Learning from your peers
Incidents are a unique learning opportunity. They take people out of their day-to-day roles, and drive us to form short-lived “ephemeral teams” to solve unexpected and challenging problems.
If you’re looking for a time-efficient way to level up your expertise and understanding of something, you’ll find a proverbial gold mine of information in your individual incidents.
The most obvious opportunity is learning how to respond to incidents better: how to debug problems, communicate clearly and collaborate effectively. This is particularly powerful when your teams are showing their working.
A lot of the examples here are related to technology and engineering, but the principles apply universally across organizations, and irrespective of the type of incidents you’re dealing with.
Broaden your horizons #
Incidents can impact parts of your system which you don’t interact with day-to-day; the stuff that ‘just works’ (until it doesn’t). That makes them a great opportunity to expand your horizons and understand how your team and components fit together into the wider landscape.
For example, as an engineer working in a primarily application-focussed team, it’s likely that your first experience of debugging infrastructure-related issues will be in an incident. When everything’s working as expected, you don’t have to understand exactly how all your things deploy, just that they do. But as soon as something goes wrong, it’s a different ballgame.
Incidents are usually caused by (or manifest in) the most difficult parts of the systems we interact with. Seeing multiple incidents impact the same component is a great way to learn about that component, while simultaneously signalling that an investment in learning and boosting resilience is likely to be a worthwhile activity.
Understanding the edges of the things that your team owns, and the ways your processes interact, is a sure-fire way to build better overall solutions.
Learn to fail gracefully #
We're not perfect: our job is hard and whatever we build is very likely to go wrong at some point. Instead of trying to create perfect systems, incidents demonstrate that it's more important to make systems that fail in safe ways. This includes:
- Making a system alert loudly and clearly if it sees something unexpected. That alert should be easy to trace to its source, so someone debugging it can quickly understand the cause and take steps to resolve it. Resolving an incident is tricky if you don’t even know it’s happening.
- Keeping the blast radius for failures as small as possible: think carefully about what should be considered 'critical' for a given process, and get everything else out of the way. Being unable to log a user tracking event should never degrade the customer experience.
While it's possible to read this stuff in textbooks, seeing the impact of these choices in real incidents is what taught me how to put this advice into practice.
Build your network #
Incidents are a great opportunity to meet people outside your team. This is useful for your personal growth, and the organization.

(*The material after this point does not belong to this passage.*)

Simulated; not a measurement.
{"material": "amorphous Y₀.₆Ge₀.₄O₁.₇ on GaN", "family": "amorphous insulators on GaN and silicon carbide", "design": {"channel": "GaN", "host": "Y", "guest": "Ge", "share": 0.4, "nitrogen": 0}, "what": "one cell of amorphous Y₀.₆Ge₀.₄O₁.₇", "formula": "Y24Ge16O68", "method": "Quenched from the melt with the learned potential PET-MAD, which also gave the vibrations, and relaxed with its cell in r²SCAN (our DFT code). The gap with vibrations is from one snapshot, so its difference from the gap at rest is noisy. A gap is at Γ. It passes over one filled level for every 20 anions, and up to as many empty ones that are spread over fewer than ten atoms. The optical permittivity is from r²SCAN in VASP.", "check_against_measurements": {"summary": "Barriers for holes were compared with 18 photoemission values from three groups, mostly of simple oxides on GaN. A change of insulator within one group's values was 0.63 eV off, against 1.03 eV for predicting no change, but among the metal oxides alone it was hardly better than predicting no change. Barriers for electrons failed the same check (1.6 eV off, no better than no change), and oxynitrides, the interface's own dipole and the other properties are unchecked.", "properties": {"barrier for holes": {"bar": "missed, with an error in a change of 0.63 eV, where 0.5 was allowed and predicting no change gives 1.03", "least_change_taken_as_resolved": "0.65 eV"}}, "failed": {"barrier for electrons": "an error in a change of 1.63 eV, against a bar of 0.50 and 1.60 for predicting no change"}}, "known_limit": "Against 12 measured cases on GaN and SiC, ten of this method's conduction edges were within about 0.8 eV, as often high as low. MgO's was about 3 eV too low, and that of an oxide of Al and Ti 1.5 eV too high. So a change in the barrier for electrons between insulators was no better than predicting none.", "caveats": ["By our own rule, a cell is partly crystallised if its cations' strongest Bragg peak is over half a perfect crystal's. Glassy ones have 0.15 to 0.4 of it, and some lie between.", "The hybrid's gaps of these glasses can miss those of real films by about 2 eV either way. Silica's is 9.9 eV against a measured 8.9 (Afanas'ev and Stesmans, 2000), and MgO's barriers on GaN are 2.3 eV for holes and 0.1 for electrons, against a measured 1.2 and 2.8 (Supardan and colleagues, 2019)."], "quench_ps": 14.1, "partly_crystallised": false, "density_g_cm3": 4.618, "optical_permittivity_zz": 3.273, "gap_ev": {"r2scan": 3.365, "hse06": 4.415, "dielectric_dependent_pbe0": 5.676, "dielectric_dependent_pbe0_with_vibrations": 5.393}, "cations": {"Ge": {"anions_around": 4.25, "median_bond_angstrom": 1.77}, "Y": {"anions_around": 6.458, "median_bond_angstrom": 2.299}}, "largest_force_left_ev_angstrom": 0.047, "structure_from_learned_potential": {"lattice_angstrom": [[11.646, 0.0, 0.0], [0.0, 11.646, 0.0], [0.0, 0.0, 11.646]], "sites_fractional": [["Y", 0.7175, 0.2071, 0.4376], ["Ge", 0.8289, 0.9692, 0.2945], ["Y", 0.0988, 0.0204, 0.1109], ["O", 0.082, 0.8354, 0.1493], ["Ge", 0.8831, 0.1989, 0.6905], ["O", 0.9687, 0.9739, 0.3445], ["Ge", 0.8069, 0.6643, 0.4969], ["Y", 0.0013, 0.4643, 0.7849], ["O", 0.1892, 0.8657, 0.4372], ["O", 0.2728, 0.1235, 0.0412], ["O", 0.5397, 0.4894, 0.3958], ["Y", 0.7988, 0.9259, 0.5864], ["O", 0.6045, 0.7186, 0.8385], ["O", 0.1622, 0.929, 0.9458], ["O", 0.1761, 0.2811, 0.4523], ["O", 0.0416, 0.3828, 0.2752], ["Y", 0.7975, 0.7269, 0.8346], ["O", 0.2378, 0.5972, 0.0484], ["Ge", 0.2054, 0.2268, 0.9463], ["Y", 0.8757, 0.4535, 0.3208], ["Ge", 0.597, 0.6141, 0.3192], ["Ge", 0.639, 0.1624, 0.1798], ["O", 0.9968, 0.1676, 0.1644], ["O", 0.2154, 0.3728, 0.9779], ["Y", 0.196, 0.225, 0.6362], ["O", 0.3611, 0.5399, 0.8418], ["O", 0.9285, 0.7554, 0.5037], ["Ge", 0.4881, 0.4816, 0.5434], ["Y", 0.0286, 0.2122, 0.3375], ["O", 0.3684, 0.9639, 0.3262], ["O", 0.1533, 0.398, 0.6983], ["O", 0.5978, 0.5508, 0.185], ["O", 0.0942, 0.6325, 0.7879], ["O", 0.6383, 0.9473, 0.7067], ["O", 0.876, 0.2868, 0.4131], ["Y", 0.4888, 0.3849, 0.2158], ["O", 0.6782, 0.3307, 0.5821], ["Y", 0.3253, 0.7052, 0.4273], ["O", 0.3956, 0.2511, 0.3384], ["Y", 0.6745, 0.0517, 0.8929], ["Y", 0.5795, 0.5778, 0.9947], ["O", 0.8127, 0.1149, 0.5872], ["O", 0.7156, 0.15, 0.0476], ["O", 0.2201, 0.7114, 0.5929], ["O", 0.7391, 0.6453, 0.3602], ["Y", 0.382, 0.1167, 0.2054], ["Y", 0.2919, 0.8997, 0.6183], ["O", 0.9208, 0.3942, 0.9339], ["O", 0.9027, 0.8693, 0.733], ["O", 0.4773, 0.7289, 0.0257], ["O", 0.3344, 0.4493, 0.4936], ["Y", 0.1131, 0.734, 0.9939], ["O", 0.5733, 0.0748, 0.5092], ["O", 0.7729, 0.1064, 0.2702], ["O", 0.1409, 0.9166, 0.7198], ["O", 0.7699, 0.5932, 0.9786], ["O", 0.5595, 0.0408, 0.2309], ["O", 0.028, 0.1542, 0.6855], ["O", 0.9325, 0.7798, 0.9584], ["O", 0.6695, 0.4063, 0.791], ["O", 0.8307, 0.5162, 0.5198], ["Ge", 0.8562, 0.8822, 0.0385], ["O", 0.6195, 0.5432, 0.6141], ["O", 0.5832, 0.1696, 0.7488], ["Ge", 0.315, 0.4931, 0.9755], ["Y", 0.0432, 0.7754, 0.3232], ["Y", 0.2614, 0.5506, 0.6875], ["O", 0.4526, 0.8456, 0.5339], ["O", 0.8788, 0.3501, 0.6829], ["O", 0.4447, 0.4519, 0.0396], ["O", 0.2471, 0.0674, 0.5258], ["O", 0.8404, 0.1376, 0.8245], ["O", 0.01, 0.5753, 0.0522], ["Ge", 0.8797, 0.5034, 0.0343], ["Y", 0.5435, 0.7329, 0.656], ["Y", 0.8947, 0.2274, 0.03], ["Y", 0.5438, 0.921, 0.3799], ["O", 0.3999, 0.037, 0.6992], ["O", 0.502, 0.9628, 0.9356], ["O", 0.7377, 0.9156, 0.404], ["O", 0.2651, 0.179, 0.8161], ["O", 0.4582, 0.3639, 0.646], ["O", 0.7213, 0.7471, 0.5925], ["O", 0.9725, 0.6082, 0.2965], ["O", 0.2959, 0.4316, 0.258], ["O", 0.3956, 0.818, 0.7917], ["Ge", 0.2901, 0.3505, 0.3851], ["Ge", 0.5881, 0.3149, 0.7057], ["Ge", 0.5394, 0.0498, 0.6518], ["Y", 0.1303, 0.5271, 0.2071], ["O", 0.8287, 0.4082, 0.1381], ["O", 0.5065, 0.224, 0.116], ["O", 0.1989, 0.6657, 0.3121], ["O", 0.7332, 0.8834, 0.9501], ["O", 0.8191, 0.8638, 0.1832], ["O", 0.8417, 0.5692, 0.7349], ["Ge", 0.7563, 0.4625, 0.655], ["Ge", 0.4973, 0.8122, 0.9065], ["O", 0.9284, 0.0099, 0.0087], ["O", 0.0654, 0.1748, 0.9395], ["Ge", 0.2372, 0.0015, 0.3918], ["Y", 0.0172, 0.0091, 0.8287], ["Y", 0.0523, 0.7626, 0.6603], ["Y", 0.3217, 0.0035, 0.877], ["O", 0.5066, 0.7292, 0.3409], ["O", 0.4203, 0.6127, 0.584], ["O", 0.6458, 0.2828, 0.2772], ["O", 0.1865, 0.0862, 0.2787]]}, "structure_after_r2scan": {"lattice_angstrom": [[11.775, -0.014, 0.106], [-0.014, 11.415, -0.113], [0.106, -0.113, 11.729]], "sites_fractional": [["Y", 0.7187, 0.2023, 0.4341], ["Ge", 0.8294, 0.9718, 0.2919], ["Y", 0.1011, 0.0198, 0.1107], ["O", 0.0849, 0.8324, 0.1488], ["Ge", 0.8825, 0.1977, 0.6915], ["O", 0.9677, 0.9775, 0.3394], ["Ge", 0.8053, 0.6661, 0.4931], ["Y", 0.999, 0.4641, 0.7885], ["O", 0.1912, 0.8644, 0.4373], ["O", 0.273, 0.1216, 0.0408], ["O", 0.5404, 0.4899, 0.3965], ["Y", 0.8008, 0.9263, 0.5876], ["O", 0.605, 0.7202, 0.8398], ["O", 0.1587, 0.9265, 0.9427], ["O", 0.1771, 0.2841, 0.4565], ["O", 0.046, 0.3843, 0.2832], ["Y", 0.7964, 0.7284, 0.8375], ["O", 0.2377, 0.6018, 0.0486], ["Ge", 0.2047, 0.2258, 0.9495], ["Y", 0.8797, 0.4525, 0.3207], ["Ge", 0.6007, 0.6128, 0.3192], ["Ge", 0.6406, 0.1623, 0.1799], ["O", 0.0071, 0.1733, 0.1673], ["O", 0.2166, 0.3726, 0.9899], ["Y", 0.1949, 0.2239, 0.6392], ["O", 0.3601, 0.5321, 0.8442], ["O", 0.926, 0.7592, 0.5002], ["Ge", 0.4894, 0.4849, 0.5439], ["Y", 0.0324, 0.2101, 0.3419], ["O", 0.373, 0.9631, 0.327], ["O", 0.1521, 0.3996, 0.7023], ["O", 0.6012, 0.5483, 0.1848], ["O", 0.0941, 0.6353, 0.7888], ["O", 0.6347, 0.9465, 0.7046], ["O", 0.876, 0.2835, 0.4103], ["Y", 0.4871, 0.3844, 0.2172], ["O", 0.6819, 0.3296, 0.5806], ["Y", 0.3247, 0.6873, 0.4281], ["O", 0.3929, 0.2497, 0.3366], ["Y", 0.6693, 0.0574, 0.8925], ["Y", 0.5814, 0.5757, 0.9972], ["O", 0.8139, 0.1167, 0.585], ["O", 0.7149, 0.1537, 0.0459], ["O", 0.2167, 0.7074, 0.5897], ["O", 0.7415, 0.6448, 0.357], ["Y", 0.3855, 0.1105, 0.2023], ["Y", 0.2883, 0.8978, 0.6137], ["O", 0.9127, 0.386, 0.9306], ["O", 0.9012, 0.8676, 0.7326], ["O", 0.4786, 0.7282, 0.0291], ["O", 0.3358, 0.4601, 0.488], ["Y", 0.1106, 0.7326, 0.989], ["O", 0.5694, 0.0791, 0.5122], ["O", 0.7788, 0.1102, 0.2577], ["O", 0.1375, 0.9151, 0.7174], ["O", 0.7701, 0.5914, 0.9798], ["O", 0.5636, 0.0393, 0.2338], ["O", 0.0267, 0.1538, 0.6866], ["O", 0.9303, 0.7818, 0.9584], ["O", 0.6657, 0.4125, 0.7863], ["O", 0.8319, 0.517, 0.5172], ["Ge", 0.8524, 0.8861, 0.0389], ["O", 0.6213, 0.546, 0.6101], ["O", 0.5788, 0.1725, 0.7495], ["Ge", 0.3169, 0.4933, 0.9796], ["Y", 0.0475, 0.7779, 0.3227], ["Y", 0.2607, 0.5535, 0.6952], ["O", 0.4521, 0.8456, 0.5359], ["O", 0.8782, 0.3515, 0.6826], ["O", 0.4439, 0.4535, 0.0435], ["O", 0.2492, 0.0686, 0.5253], ["O", 0.8383, 0.1327, 0.8221], ["O", 0.0108, 0.5684, 0.042], ["Ge", 0.8785, 0.5003, 0.0322], ["Y", 0.5449, 0.7381, 0.6583], ["Y", 0.8964, 0.2239, 0.0396], ["Y", 0.5435, 0.9206, 0.3832], ["O", 0.3977, 0.0344, 0.7], ["O", 0.4988, 0.9649, 0.936], ["O", 0.738, 0.9302, 0.4054], ["O", 0.2616, 0.1788, 0.817], ["O", 0.46, 0.3617, 0.6371], ["O", 0.7174, 0.7511, 0.5848], ["O", 0.9732, 0.6115, 0.2873], ["O", 0.2949, 0.4319, 0.2582], ["O", 0.3931, 0.8129, 0.7977], ["Ge", 0.289, 0.3525, 0.3853], ["Ge", 0.5872, 0.3174, 0.7006], ["Ge", 0.5363, 0.0498, 0.6527], ["Y", 0.1304, 0.5259, 0.2027], ["O", 0.8356, 0.4062, 0.1406], ["O", 0.5083, 0.2216, 0.1173], ["O", 0.1974, 0.6613, 0.3145], ["O", 0.7332, 0.89, 0.9508], ["O", 0.8155, 0.8633, 0.1818], ["O", 0.8435, 0.5729, 0.7311], ["Ge", 0.7575, 0.4638, 0.6521], ["Ge", 0.4947, 0.8102, 0.9095], ["O", 0.9299, 0.0134, 0.0147], ["O", 0.0658, 0.174, 0.9427], ["Ge", 0.242, 0.0007, 0.3911], ["Y", 0.015, 0.0089, 0.8303], ["Y", 0.0488, 0.7591, 0.6572], ["Y", 0.3193, 0.9995, 0.875], ["O", 0.5073, 0.7265, 0.3432], ["O", 0.4206, 0.6142, 0.5958], ["O", 0.6443, 0.284, 0.2795], ["O", 0.19, 0.0814, 0.2785]]}, "run_times": ["r²SCAN and HSE06 on the channel's crystal in our DFT code (4 atoms): 11 s on 16 vCPUs (Intel Xeon).", "melt, quench and vibrations of the glass with PET-MAD, 6 runs (108 atoms): 858 to 2,234 s each on 4 vCPUs (AMD EPYC, Intel Xeon).", "r²SCAN relaxation of the glass in our DFT code, 6 runs (108 atoms): 226 to 385 s each on 16 vCPUs (AMD EPYC, Intel Xeon).", "levels of the glass in our DFT code, once with HSE06 and twice with dielectric-dependent PBE0, 6 runs (108 atoms): 315 to 548 s each on 16 vCPUs (AMD EPYC).", "melt and quench of the insulator on the channel with PET-MAD, 10 runs (285 atoms): 666 to 1,454 s each on 16 vCPUs (AMD EPYC, Intel Xeon).", "r²SCAN relaxation of the stack in our DFT code, 10 runs (375 atoms): 498 to 761 s each on 16 vCPUs (AMD EPYC, Intel Xeon)."]}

It’s useful to build relationships with colleagues who have different skillsets from your usual teammates. Maybe there's someone who knows lots about a particular technology, or someone who is a really great coach. Having a network of talented people to ask for advice is a great accelerator.
As an organization, one of your primary challenges is keeping everyone pulling in the same direction. Relationships that cross-team boundaries are very powerful: they help build empathy for the challenges that other teams are facing, and often highlight when that alignment isn’t there.